An uncommon bond formed during UNC lax title run

CHESTER, Pa. — Dan Tracy had to get to his daughter, but he couldn’t get through the crowd.

Throngs of parents and siblings and friends and alumni filled the stairs at Talen Energy Stadium, clogging up his path to the short wall separating the spectators from the field where his daughter and her North Carolina teammates were celebrating their second women’s lacrosse national title. The Tar Heels had just thumped No. 1 Maryland, 13-7.

Wearing a brand new, oversized national championship t-shirt and a giant smile to match, Sammy Jo Tracy ran from the field toward the hordes of familiar faces leaning down from the concrete partition, clamoring to get close to their champions.

She had to get to her father.

Faced with an impenetrable wall of people in front of him, Dan climbed over the metal railing of the stairs, swinging his right leg over followed by his left, partially covered by a flesh-colored compression sleeve, until he stood balanced on the outside of the railing on the small sliver of stairs not meant for pedestrian traffic.

Carefully, he sidestepped down a couple of levels until he could lower himself to the stadium’s next plateau, only about two feet below him. Even still, he couldn’t get to Sammy Jo. So he jogged down the line of people at the balcony until he found an opening just in time for his oldest child to reach her father.

There, finally, Dan and Sammy Jo reunited, grasping hands in an extended high-five, celebrating all of their achievements.

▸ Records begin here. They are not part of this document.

DFT results

Crystal & Symmetry & Case & Method & Remark & Result \\
\hline
intermetallic SrAu2ZnAl & F222 & - & GGA-PBEsol & - & mean atomic volume 21 Å³ per atom \\
intermetallic NbPt & - & (100)-oriented film, thickness ~9 Å, Ta replacing the outermost Nb atoms & HSE & - & work function Φ 5.0 eV \\
IrCo & P-3m1 & (10-10) surface, 6.9 Å film & HSE & doubtful: it includes the strain energy of another functional's geometry & E_surf 2.2 J/m^2 \\
CoAsS & Pmn21 & - & GGA-PBEsol & - & D(E) averaged from about 0.4 eV below to about 0.4 eV above EF 0.155 states/eV per atom \\
L12 TiCo3 & Pm-3m & Re atom occupying a Co lattice site (ReCo), 8.33% Re doping & r²SCAN & doubtful & D(E) averaged from about 0.4 eV below to about 0.4 eV above EF 0.825 states/eV per atom; spin polarisation of the electronic states near the Fermi level -54.73 %; cell spin magnetic moment 11.8 μB; largest on-site spin moment 1.671 μB \\
ZrCu2In & Fm-3m & (110) surface, 4.5 Å film & r2SCAN+SOC & - & D(E) averaged from about 0.2 eV below to about 0.2 eV above EF 0.696 states/eV per atom \\
barium thallium niobium oxide Ba2TlNbO6 & C2/m & Cl atom occupying an O lattice site (ClO) (4-fold site), 1 out of 24 & LMBJ & - & theoretical largest gap near EF 1.974 eV; theoretical gap between the highest occupied and lowest unoccupied levels 0.000 eV \\
Ca2Ni3AlSi4 & P-4m2 & Hg substituting for Al, 1 in 4 & r²SCAN & - & unit cell dimension a 3.974 Å; c-axis lattice parameter 9.960 Å; average distance from the dopant site to its 8 nearest neighbors 2.714 Å; ΔV_atom/V_atom 0.960 % \\
hafnium gallium nitride Hf10Ga6N & P-31m & (10-11) face, 8.7 Å thick film & HSE & - & theoretical band-gap energy 0.0 eV \\
CdAt2 & R-3m & two-dimensional structure, 2L & HSE06+D3 & - & mean nearest-neighbour distance 3.087 Å; thickness d from the bottommost to the topmost atom 10.85 Å; average interlayer spacing 7.288 Å \\
BaAuO2 & C2/m & (110) surface, 20.6 Å film & MS1 & - & work function Φ 5.2 eV \\
intermetallic RhPd2In4 & I4/mmm & - & r2SCAN+SOC & - & D(E) averaged from about 0.4 eV below to about 0.4 eV above EF 0.449 states/eV per atom \\
Mn2VPO7 & Cm & neutral interstitial vanadium, 33-atom supercell & GGA-PBEsol & - & cell spin magnetic moment 33 μB; largest on-site spin moment 4.129 μB \\
indium gallium antimonide In3Ga4Sb7 & P1 & neutral Sb monovacancy (VSb) (site 3 of 7), relative to the pure elements, supercell of 28 atoms & HSE & doubtful: it includes the strain energy of another functional's geometry & ΔEf 2.6 eV \\
(11-20) ordered AlP0.4Sb0.6 surface & R3m & 8.3 Å thick film & LDA & - & electron affinity χ 4.3 eV \\
scandium gallium silicide Sc5Ga2Si & Fmmm & Nb atom occupying a Sc lattice site (NbSc) (11-fold site), 1 out of 20 & rev-vdW-DF2 & doubtful: it includes the strain energy of another functional's geometry & energy of substitution 0.8 eV \\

“I was going to get there anyway I could,” he said with a signature New York accent.

Climbing down from the stands would’ve been impossible for Dan a year ago.

A few months prior to the 2015 women’s lacrosse final four, Dan was in the front car of a passenger train on the Metro-North Railroad’s Harlem line when it struck a car on the tracks near Valhalla, New York.

Six people died, and Dan, once an All-American defenseman at Maryland, nearly lost his leg. Now, he has a metal rod inserted into his left leg, but significant blood flow and swelling issues require him to move frequently. They also make long-distance car trips, like the 8-hour trek to the ACC championship in Blacksburg, Virginia from their Bedford, New York home, impossible.

“It was just one of those things, everybody has things that happen to them,” Dan said. “It’s just unfortunate that it happened to me. Everybody rallied around me. My son was here, he was a senior in high school at the time. He was great and so was my wife. We tried to play it down to Sammy because she’s away at school and I didn’t want to, I just told her I banged up my leg a little bit. She had no idea the extent of it at the time. If anything, it brought us together.”